**TASK OBJECTIVE:**
Check each statement against the Greenstone tutorial: (a) Greenstone 2 collections can be served over OAI without any changes. (b) The default value of the resumeafter property is 250. (c) The data sent over OAI is in the form of XML. Reply yes or no for each one, and quote the exact words of the tutorial that decide it.

TEXT SHOWN: Begin

Greenstone tutorial exercise

Back to wiki
Back to index
Prerequisite: A simple image collection
Devised for Greenstone version: 2.85|3.06
Modified for Greenstone version: 2.87|3.08

Setting up your Greenstone OAI Server

Greenstone 2 collections are not enabled for OAI out of the box. To make a collection available for serving up over OAI, some minor adjustments need to be made first. This tutorial will look at how to make an existing collection available over OAI and testing its accessibility by getting it validated against the Open Archives validator.

  1. Use a text editor to open the file etc/oai.cfg located in your Greenstone installation folder. The oai.cfg configuration file contains properties that control the behaviour and features of your Greenstone OAI server.

    The basic properties to edit in order to get your collection served by the inbuilt OAI server are the repositoryName, repositoryID and oaicollection. Look up these properties in the file.

    For repositoryName and repositoryID, type in some values that make sense for your digital library. For example:

    repositoryName "Greenstone"
    repositoryID "greenstone"

  1. For this tutorial, we'll make the backdrop collection created in the simple image tutorial available over OAI. Therefore, add this collection's name to the end of the oaicollection property:

    oaicollection demo documented-examples/oai-e backdrop

    If you have a great many documents and do not want the OAI server to return all of them in one go, you could set the resumeafter property to something lower than the default 250 value in the oai.cfg file. Like:

    resumeafter 50

  1. If you're on Windows, it's best to be using the Apache web server. So if you're using the Local Library Server, stop the web server by exiting the little white dialog (the Greenstone Server Interface). Use a file browser to go into your Greenstone installation directory and rename the server.exe there to server.not to disable it. Now re-launch the Greenstone Server from the Start menu, so that this time, the included Apache web server will be used instead, launching its own little white dialog.

  1. You are now ready to visit your oaiserver home page to check that it's all looking good. Start up the Greenstone Server by going to Windows Start → All Programs → Greenstone 2.87 → Greenstone Server.

    Press the Enter Library button and you will end up on your Digital Library home page as usual. Adjust the URL so that instead of the library.cgi suffix, it says oaiserver.cgi.

    The page that loads now will contain an error message (badVerb) saying that you've provided an illegal OAI verb. This is because the OAI specification requires you to provide more instruction in the URL as to what you want. The specification defines verbs and possible arguments to them.

    A basic verb is Identify, which requests the OAI server to return some information about the OAI repository that it's serving. Adjust the URL once more by suffixing ?verb=Identify, so that your URL now looks like:

    http://<domain>/greenstone/cgi-bin/oaiserver.cgi?verb=Identify

    Visiting this page now gives some information about your Greenstone OAI repository.

  1. Although the data transmitted over OAI is in the form of XML, Greenstone uses a stylesheet to transform that XML response into a user-friendly, structured web page that you see when you perform the Identify request (as happens when you visit the verb=Identify response page). This allows Identify and other verbs in the OAI specification to be shown in the main Greenstone OAI Server pages as link buttons. You can see these verbs represented in the main Greenstone oaiserver.cgi (or oaiserver.cgi?verb=Identify) page as a row of links, starting with "Identify" at the top and in the lower end of the page.

TEXT SHOWN: End
DATA EXTRACTS: Begin

rhombohedral molybdenum disulphide, Wᵢ defect; DD-RSH-CAM (remark: a lower state may be missing; this method missed its lab check on levels); zero phonon line (electron capture at charge +2) 0.80 eV; relaxation energy (electron capture at charge +2) 0.05 eV; emission peak if radiative (electron capture at charge +2) 0.75 eV; emission width at 300 K (electron capture at charge +2) 0.12 eV
alpha-aluminum oxide, Pdᵢ defect; DD-RSH-CAM (remark: a lower state may be missing; this method missed its lab check on levels); zero phonon line (electron capture at charge +2) 5.16 eV; relaxation energy (electron capture at charge +2) 1.56 eV; mean phonon energy (electron capture at charge +2) 92 meV; lower bound on the Huang Rhys factor (electron capture at charge +2) 17.0; classical barrier to nonradiative capture (electron capture at charge +2) 2.08 eV; emission peak if radiative (electron capture at charge +2) 3.60 eV
zinc blende aluminum antimonide, Si_Al defect; DD-RSH-CAM (remark: a charge may not be stable; this method missed its lab check on levels); zero phonon line (hole capture at charge 0) 1.42 eV; relaxation energy (hole capture at charge 0) 0.15 eV; mean phonon energy (hole capture at charge 0) 30 meV; lower bound on the Huang Rhys factor (hole capture at charge 0) 4.9; classical barrier to nonradiative capture (hole capture at charge 0) 2.77 eV; emission peak if radiative (hole capture at charge 0) 1.27 eV
4H-silicon carbide, Gd_C defect, lattice site of multiplicity 2 and Wyckoff letter a, bonded to 4 Si, bond lengths averaging 1.89 Å; r2SCAN with HSE06 band edges (remark: a charge may not be stable; this method missed its lab check on levels); zero phonon line (hole capture at charge -1) 2.61 eV; relaxation energy (hole capture at charge -1) 0.23 eV; mean phonon energy (hole capture at charge -1) 76 meV; lower bound on the Huang Rhys factor (hole capture at charge -1) 3.0; classical barrier to nonradiative capture (hole capture at charge -1) 6.24 eV; emission width at 300 K (hole capture at charge -1) 0.33 eV
HZO [#2], Ti_Zr defect, alloy with an ordered atomic arrangement; r2SCAN with HSE06 band edges (remark: this method missed its lab check on levels); zero phonon line (hole capture at charge -1) 3.99 eV; relaxation energy (hole capture at charge -1) 0.89 eV; mean phonon energy (hole capture at charge -1) 72 meV; lower bound on the Huang Rhys factor (hole capture at charge -1) 12.4; classical barrier to nonradiative capture (hole capture at charge -1) 2.71 eV; emission width at 300 K (hole capture at charge -1) 0.63 eV
MgO [Fm-3m], vanadium (V, which isn't a vacancy) on Mg's site; HSE06 (remark: this method missed its lab check on levels); zero phonon line (hole capture at charge 0) 3.69 eV; relaxation energy (hole capture at charge 0) 1.24 eV; mean phonon energy (hole capture at charge 0) 77 meV; lower bound on the Huang Rhys factor (hole capture at charge 0) 16.1; classical barrier to nonradiative capture (hole capture at charge 0) 1.20 eV; emission peak if radiative (hole capture at charge 0) 2.45 eV
alpha-silicon nitride, Agᵢ defect; DD-RSH-CAM (remark: a lower state may be missing; a charge may not be stable; this method missed its lab check on levels); zero phonon line (hole capture at charge 0) 5.70 eV; relaxation energy (hole capture at charge 0) 0.80 eV; mean phonon energy (hole capture at charge 0) 76 meV; lower bound on the Huang Rhys factor (hole capture at charge 0) 10.5; classical barrier to nonradiative capture (hole capture at charge 0) 7.49 eV; emission peak if radiative (hole capture at charge 0) 4.90 eV
ferroelectric lithium niobate [#161], Cl_O defect; HSE06 (remark: this method missed its lab check on levels); zero phonon line (hole capture at charge 0) 4.54 eV; relaxation energy (hole capture at charge 0) 1.02 eV; mean phonon energy (hole capture at charge 0) 83 meV; lower bound on the Huang Rhys factor (hole capture at charge 0) 12.3; classical barrier to nonradiative capture (hole capture at charge 0) 3.05 eV; emission peak if radiative (hole capture at charge 0) 3.52 eV
YAG (YAG) [#230], Nᵢ defect; r2SCAN with HSE06 band edges (remark: a lower state may be missing); zero phonon line (hole capture at charge -1) 3.41 eV; relaxation energy (hole capture at charge -1) 1.34 eV; mean phonon energy (hole capture at charge -1) 71 meV; lower bound on the Huang Rhys factor (hole capture at charge -1) 19.0; classical barrier to nonradiative capture (hole capture at charge -1) 0.79 eV; emission width at 300 K (hole capture at charge -1) 0.78 eV
2H-molybdenum diselenide, Nᵢ defect; HSE06 (remark: a lower state may be missing; this method missed its lab check on levels); zero phonon line (electron capture at charge 0) 0.72 eV; relaxation energy (electron capture at charge 0) 0.15 eV; mean phonon energy (electron capture at charge 0) 23 meV; lower bound on the Huang Rhys factor (electron capture at charge 0) 6.6; classical barrier to nonradiative capture (electron capture at charge 0) 0.54 eV; emission peak if radiative (electron capture at charge 0) 0.57 eV
boron nitride [#216], Asᵢ defect; DD-RSH-CAM (remark: a lower state may be missing; not converged with the cell's size; the guest may have taken a host atom's site; this method missed its lab check on levels); zero phonon line (hole capture at charge 0) 3.31 eV; relaxation energy (hole capture at charge 0) 2.45 eV
wurtzite AlN [P63mc], Ce on Al's site; r2SCAN with HSE06 band edges (remark: not checked against measurements); zero phonon line (hole capture at charge 0) 2.94 eV; relaxation energy (hole capture at charge 0) 0.57 eV; mean phonon energy (hole capture at charge 0) 82 meV; lower bound on the Huang Rhys factor (hole capture at charge 0) 7.0; classical barrier to nonradiative capture (hole capture at charge 0) 2.45 eV; emission width at 300 K (hole capture at charge 0) 0.53 eV
tungstenite (tungsten disulfide) [#194], Pd_W defect; DD-RSH-CAM; zero phonon line (electron capture at charge 0) 0.95 eV
orthorhombic tantalum(V) nitride, Cuᵢ defect; DD-RSH-CAM (remark: a lower state may be missing; this method missed its lab check on levels); zero phonon line (electron capture at charge +2) 1.22 eV; relaxation energy (electron capture at charge +2) 0.69 eV; mean phonon energy (electron capture at charge +2) 59 meV; lower bound on the Huang Rhys factor (electron capture at charge +2) 11.8; classical barrier to nonradiative capture (electron capture at charge +2) 0.10 eV; emission peak if radiative (electron capture at charge +2) 0.53 eV
monoclinic arsenic selenide, Ruᵢ defect; r2SCAN+rVV10 with HSE06 band edges (remark: a lower state may be missing; a charge may not be stable); zero phonon line (electron capture at charge +1) 1.01 eV; relaxation energy (electron capture at charge +1) 0.62 eV
InAl₇N₈ [#8], Co_Al defect, ordered compound, not a random alloy, Wyckoff site 4b, 4 × N at d_avg = 1.89 Å; HSE06 (remark: this method missed its lab check on levels); zero phonon line (electron capture at charge 0) 2.49 eV; relaxation energy (electron capture at charge 0) 0.59 eV; mean phonon energy (electron capture at charge 0) 86 meV; lower bound on the Huang Rhys factor (electron capture at charge 0) 6.9; classical barrier to nonradiative capture (electron capture at charge 0) 1.51 eV; emission peak if radiative (electron capture at charge 0) 1.89 eV
zinc blende GeSi, Cd_Ge defect; DD-RSH-CAM (remark: a charge may not be stable); zero phonon line (hole capture at charge -1) 0.58 eV; relaxation energy (hole capture at charge -1) 0.08 eV; mean phonon energy (hole capture at charge -1) 40 meV; lower bound on the Huang Rhys factor (hole capture at charge -1) 2.1; classical barrier to nonradiative capture (hole capture at charge -1) 0.73 eV; emission peak if radiative (hole capture at charge -1) 0.49 eV
2H-tungsten diselenide, Bᵢ defect; HSE06 (remark: a lower state may be missing; a charge may not be stable; this method missed its lab check on levels); zero phonon line (hole capture at charge -1) 0.77 eV; relaxation energy (hole capture at charge -1) 0.28 eV; mean phonon energy (hole capture at charge -1) 56 meV; classical barrier to nonradiative capture (hole capture at charge -1) 0.22 eV; emission peak if radiative (hole capture at charge -1) 0.49 eV; emission width at 300 K (hole capture at charge -1) 0.33 eV
ferroelectric lithium tantalate [#161], Mgᵢ defect; DD-RSH-CAM (remark: a lower state may be missing; the guest may have taken a host atom's site; this method missed its lab check on levels); zero phonon line (hole capture at charge +1) 5.97 eV; relaxation energy (hole capture at charge +1) 0.92 eV; mean phonon energy (hole capture at charge +1) 95 meV; lower bound on the Huang Rhys factor (hole capture at charge +1) 9.7; classical barrier to nonradiative capture (hole capture at charge +1) 6.95 eV; emission peak if radiative (hole capture at charge +1) 5.05 eV
rutile magnesium fluoride [#136], Siᵢ defect; r2SCAN with HSE06 band edges (remark: a lower state may be missing; an unsure finite-size correction; the guest may have taken a host atom's site); zero phonon line (hole capture at charge +1) 6.42 eV; relaxation energy (hole capture at charge +1) 2.98 eV; mean phonon energy (hole capture at charge +1) 41 meV; lower bound on the Huang Rhys factor (hole capture at charge +1) 72.9; classical barrier to nonradiative capture (hole capture at charge +1) 0.99 eV; emission width at 300 K (hole capture at charge +1) 1.01 eV
monoclinic zirconium dioxide [#14], Ag_Zr defect; HSE06; zero phonon line (hole capture at charge -3) 2.81 eV; relaxation energy (hole capture at charge -3) 1.10 eV; mean phonon energy (hole capture at charge -3) 57 meV; lower bound on the Huang Rhys factor (hole capture at charge -3) 19.2; classical barrier to nonradiative capture (hole capture at charge -3) 0.67 eV; emission peak if radiative (hole capture at charge -3) 1.71 eV
diamond (carbon), Sc_C defect; DD-RSH-CAM (remark: this method missed its lab check on levels); zero phonon line (electron capture at charge 0) 3.35 eV; relaxation energy (electron capture at charge 0) 0.34 eV; mean phonon energy (electron capture at charge 0) 83 meV; classical barrier to nonradiative capture (electron capture at charge 0) 6.58 eV; emission peak if radiative (electron capture at charge 0) 3.00 eV; emission width at 300 K (electron capture at charge 0) 0.41 eV
In₄AsP₃ [#215], Cᵢ defect, alloy with an ordered atomic arrangement; DD-RSH-CAM (remark: a lower state may be missing; this method missed its lab check on levels); zero phonon line (hole capture at charge 0) 0.60 eV; relaxation energy (hole capture at charge 0) 0.31 eV; mean phonon energy (hole capture at charge 0) 60 meV; classical barrier to nonradiative capture (hole capture at charge 0) 0.06 eV
rutile TiO2 [P42/mnm], P on Ti's site; DD-RSH-CAM (remark: this method missed its lab check on levels); zero phonon line (hole capture at charge 0) 3.15 eV; relaxation energy (hole capture at charge 0) 1.01 eV; mean phonon energy (hole capture at charge 0) 79 meV; lower bound on the Huang Rhys factor (hole capture at charge 0) 12.7; classical barrier to nonradiative capture (hole capture at charge 0) 1.14 eV; emission peak if radiative (hole capture at charge 0) 2.14 eV
GeAsSe [Pnna], Sb on Se's site; r2SCAN+rVV10 with HSE06 band edges (remark: this method missed its lab check on levels); zero phonon line (hole capture at charge -1) 1.35 eV; relaxation energy (hole capture at charge -1) 0.13 eV; mean phonon energy (hole capture at charge -1) 24 meV; lower bound on the Huang Rhys factor (hole capture at charge -1) 5.4; classical barrier to nonradiative capture (hole capture at charge -1) 2.84 eV; emission width at 300 K (hole capture at charge -1) 0.20 eV
wurtzite zinc oxide, Ag_Zn defect; HSE06; zero phonon line (electron capture at charge 0) 1.42 eV; relaxation energy (electron capture at charge 0) 0.80 eV; mean phonon energy (electron capture at charge 0) 61 meV; lower bound on the Huang Rhys factor (electron capture at charge 0) 13.0; classical barrier to nonradiative capture (electron capture at charge 0) 0.12 eV; emission peak if radiative (electron capture at charge 0) 0.63 eV
α-aluminium fluoride, Crᵢ defect; r2SCAN with HSE06 band edges (remark: a lower state may be missing; an unsure finite-size correction); zero phonon line (hole capture at charge +1) 5.66 eV; relaxation energy (hole capture at charge +1) 1.73 eV; mean phonon energy (hole capture at charge +1) 59 meV; lower bound on the Huang Rhys factor (hole capture at charge +1) 29.4; classical barrier to nonradiative capture (hole capture at charge +1) 2.24 eV; emission width at 300 K (hole capture at charge +1) 0.83 eV
CuAu-ordered GaAlAs₂ [#115], Zr_Ga defect, alloy with an ordered atomic arrangement; DD-RSH-CAM (remark: this method missed its lab check on levels); zero phonon line (hole capture at charge 0) 1.27 eV; relaxation energy (hole capture at charge 0) 0.11 eV; emission peak if radiative (hole capture at charge 0) 1.17 eV; emission width at 300 K (hole capture at charge 0) 0.18 eV
ScAl₇N₈ [#8], C_N defect, ordered alloy, Wyckoff position 4b coordinated by 3 Al and 1 Sc atoms at 1.91 Å on average; r2SCAN with HSE06 band edges (remark: this method missed its lab check on levels); zero phonon line (electron capture at charge 0) 2.75 eV; relaxation energy (electron capture at charge 0) 0.71 eV; mean phonon energy (electron capture at charge 0) 68 meV; lower bound on the Huang Rhys factor (electron capture at charge 0) 10.4; classical barrier to nonradiative capture (electron capture at charge 0) 1.46 eV; emission width at 300 K (electron capture at charge 0) 0.56 eV
hexagonal cadmium selenide, Crᵢ defect; DD-RSH-CAM (remark: a lower state may be missing; this method missed its lab check on levels); zero phonon line (hole capture at charge +1) 1.37 eV; relaxation energy (hole capture at charge +1) 0.56 eV; mean phonon energy (hole capture at charge +1) 17 meV; lower bound on the Huang Rhys factor (hole capture at charge +1) 33.4; classical barrier to nonradiative capture (hole capture at charge +1) 0.29 eV; emission peak if radiative (hole capture at charge +1) 0.81 eV
cubic Y2O3 [Ia-3], W on Y's site, on the 8a site with 6 O neighbours at a mean 2.28 Å; HSE06; zero phonon line (electron capture at charge +3) 2.92 eV; relaxation energy (electron capture at charge +3) 1.14 eV; mean phonon energy (electron capture at charge +3) 81 meV; lower bound on the Huang Rhys factor (electron capture at charge +3) 14.0; classical barrier to nonradiative capture (electron capture at charge +3) 0.70 eV; emission peak if radiative (electron capture at charge +3) 1.79 eV
GaAl₇N₈ [#8], Siᵢ defect, alloy with an ordered atomic arrangement; r2SCAN with HSE06 band edges (remark: a lower state may be missing; an unsure finite-size correction); zero phonon line (hole capture at charge +3) 2.71 eV; relaxation energy (hole capture at charge +3) 2.13 eV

DATA EXTRACTS: End

**ANSWER:**
(a) No: "Greenstone 2 collections are not enabled for OAI out of the box."
(b) Yes: "you could set the resumeafter property to something lower than the default 250 value in the oai.cfg file."
(c) Yes: "the data transmitted over OAI is in the form of XML"